Here’s what each part of the table means:
Basic facts
- Name: CC-MAIN-2025-43 → the 43rd weekly crawl released in 2025, done roughly in October 2025.
- Size: 2.61 billion individual web pages were captured.
The different data types and what they contain
| Data Type | What it is | Total uncompressed size | # of files | Compressed size |
|---|---|---|---|---|
| WARC | The raw, full crawl data (complete HTTP responses: headers + HTML + embedded resources) | ~ hundreds of TiB | 100,000 | 97.73 TiB |
| WAT | Metadata extracted from the WARC files (e.g., outgoing links, language, content-length, etc.) in JSON format | 100,000 | 18.39 TiB | |
| WET | Only the extracted plain text (no HTML tags, no boilerplate, just cleaned text) | 100,000 | 7.38 TiB | |
| Robots.txt files | All robots.txt files that were fetched during the crawl | 100,000 | 0.15 TiB | |
| Non-200 responses | Responses that were not successful (404s, 500s, redirects, etc.) | 100,000 | 3.07 TiB | |
| URL index files | Index that lets you look up which WARC file contains a specific URL (old format) | 302 | 0.20 TiB | |
| Columnar URL index | Newer, faster columnar index (Parquet format) for big-data tools like Spark, DuckDB, etc. | 900 | 0.23 TiB |
Why the different formats exist
- If you just want to train a language model → you usually download the WET files (already cleaned text, smallest size).

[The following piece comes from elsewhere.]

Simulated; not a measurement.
{"formula": "LuPdCuCd", "space_group": "F-43m", "property": "optical response and colour of a metal", "method": {"name": "r²SCAN", "program": "dft", "known_error": "In our tests on 21 metals, its reflectance near 633 nm missed the measured one by 4 percentage points in the median, but by 19 to 28 in copper, TiN and AuAl₂, and in an earlier test by 38 in VN."}, "notes": ["The spectrum is that of independent particles, without local fields or spin–orbit coupling. The free electrons' damping isn't calculated, but taken as 0.1 eV. The transitions between bands are smeared by 0.1 eV, and their lifetimes, which would smooth peaks and dips, are left out.", "A reflectance is a flat surface's at normal incidence, and the colour is that of its mirror reflection in daylight. They and ε are means over polarisations. The film is free-standing and has that mean ε, and the sunlight is AM1.5G. The sphere is far smaller than the wavelength, and a value for a range is a mean over photon energy. The dip is the lowest clear local minimum from 390 to 750 nm, and its place is only rough.", "r²SCAN puts the filled d bands of Cu too high, so any transitions from them begin too low, in a true metal by some tenths of an eV.", "The lowest plasmon is taken as the first energy at which ε₁ rises through zero with an ε₂ under 2, or under 5 if that zero is sharp. The strongest peak of energy loss can lie far higher. Over 8 eV ε₁ often grazes zero, so the plasmon can be many eV wide, and another zero could have counted. Its energy hasn't been tested against measurement."], "structure": {"cell": {"a": 6.585}, "sites": [["Lu", "4a", 0, 0, 0], ["Pd", "4c", 0.25, 0.25, 0.25], ["Cu", "4d", 0.75, 0.75, 0.75], ["Cd", "4b", 0.5, 0.5, 0.5]], "relaxed_in": "r²SCAN", "starting_structure": "a calculated one from the Open Quantum Materials Database"}, "values": {"unscreened_plasma_energy_of_free_electrons_eV": 6.59, "lowest_plasmon_eV": 12.05, "interband_onset_eV": null, "reflectance_percent": {"450 nm": 29, "550 nm": 69, "633 nm": 85, "650 nm": 86}, "permittivity_at_633_nm": {"ε1": -11, "ε2": 3.3}, "dip_in_reflectance": {"wavelength_nm": 430, "reflectance_percent": 27}, "interband_ε2": {"0.5 eV": 102, "0.75 eV": 55, "1 eV": 20, "1.25 eV": 9.1, "1.5 eV": 5.1, "2 eV": 2.6, "3 eV": 5.2, "5 eV": 7.1}, "plasmonic_quality_−ε1/ε2_at_633_nm": 3.3, "colour_CIELAB": {"L*": 86, "a*": 4, "b*": 38, "C*": 38}, "sunlight_absorbed_by_an_opaque_piece_percent": 24, "daylight_through_a_10_nm_film_percent": 64, "absorption_of_a_small_sphere_in_water_um2_per_um3": {"400 to 700 nm": 40, "700 to 1350 nm": 1.7}, "mean_interband_ε2_from_800_to_2500_nm": 34}, "ground_state": {"method": "r²SCAN", "program": "dft", "energy_above_hull_meV_per_atom": 82, "magnetic_order": "none"}, "notes_on_the_results": {"notes": ["The mean ε₁ first rises through zero at 2.77 eV, but with an ε₂ of 4.2 that is too damped to count as a plasmon. With such a loss a zero counts only if its width is under a fifth of its energy, and this one's width is 0.97 eV. The lowest zero that is sharp, or has little loss, is the plasmon at 12.05 eV.", "Up to 8 eV, the mean ε₂ of the transitions between bands has local peaks of 9.4 at 3.8 eV and 6.9 at 6.5 eV. It is already over 1 at 0.3 eV, the lowest energy that is looked at, so no onset is given. A clear window, in which it stays under 1 just above the plasmon, is looked for only where the plasmon lies under 5 eV.", "Between 0.5 and 5 eV, a small sphere of it in water absorbs with its most prominent peak at 2.33 eV, where its cross-section for each volume is 74 μm² per μm³ and ε is −4.0 + 3.3i. The sphere's plasmon needs ε₁ near −3.5 and a small ε₂."]}, "run_times": {"this_property": ["r²SCAN single point with independent-particle optics (4 atoms, 1,024 k-points, 75 bands, k·p interpolation between the k-points): 47 s on 4 vCPUs (Intel Xeon)."]}}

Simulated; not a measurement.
{"formula": "MgIr4Ga3", "space_group": "P4/mmm", "property": "Bader charges", "method": {"name": "r²SCAN, with Bader's analysis of the density", "program": "our DFT code", "known_error": "In our tests on over 100 crystals, our DFT code's and VASP's mean charges of an element differed by 0.01 e in the median, and by about 0.3 e at most, in perchlorates, where our DFT code's match a calculation with all the electrons."}, "notes": ["Sites are numbered by element in the order of the structure's list, and are given only where an element's atoms differ by 0.05 e or more.", "A Bader charge is not an oxidation state: in a salt it's usually smaller, and in an alloy it also counts how the atoms share the space.", "Our own script averages the atoms' charges, and gives any maximum of the density on a bond between two like atoms of a non-metal or metalloid to those atoms.", "Electrons between the atoms, as in an electride, count as an atom's unless the density has a maximum there.", "The values leave out spin–orbit coupling."], "values": {"mean_charges_e": {"Mg": 1.64, "Ir": -1.05, "Ga": 0.86}, "charges_of_unlike_sites_e": {"Ga1": 0.9, "Ga2": 0.78, "Ga3": 0.89}, "mean_basin_volumes_Å3": {"Mg": 4.6, "Ir": 19.2, "Ga": 9.9}}, "structure": {"cell": {"a": 4.279, "c": 6.074}, "sites": [["Mg", "1a", 0, 0, 0], ["Ir", "4i", 0, 0.5, 0.2571], ["Ga", "1b", 0, 0, 0.5], ["Ga", "1c", 0.5, 0.5, 0], ["Ga", "1d", 0.5, 0.5, 0.5]], "relaxed_in": "r²SCAN", "starting_structure": "a calculated one from the Alexandria database"}, "ground_state": {"method": "r²SCAN", "program": "our DFT code", "energy_above_hull_meV_per_atom": 0, "magnetic_order": "none"}, "run_times": {"this_property": ["Our DFT code, r²SCAN single point with Bader charges (8 atoms, 768 k-points): 25 s on 4 vCPUs (AMD EPYC)."]}}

- If you need full HTML, images, CSS, etc. → you download the WARC files (biggest).
- If you need metadata (links, detected language, etc.) without the full HTML → WAT.
- The indexes let you find pages without scanning all 100,000 files.
How the files are organized
Everything is split into 100, followed by segments (roughly 1 TiB compressed each for WARC). Each segment contains many smaller .warc.gz (or .wat.gz, .wet.gz) files. The *.paths.gz files you see listed are just text files that contain the full list of S3 URLs for each type.
You can access everything for free on AWS S3 at:
s3://commoncrawl/crawl-data/CC-MAIN-2025-43/
(or via HTTPS: https://data.commoncrawl.org/)
In short: This is one of the largest open web datasets in the world (2.61 billion pages from October 2025), freely available in different processed forms, and the table is just telling you how big each processed version is and where to find the file lists.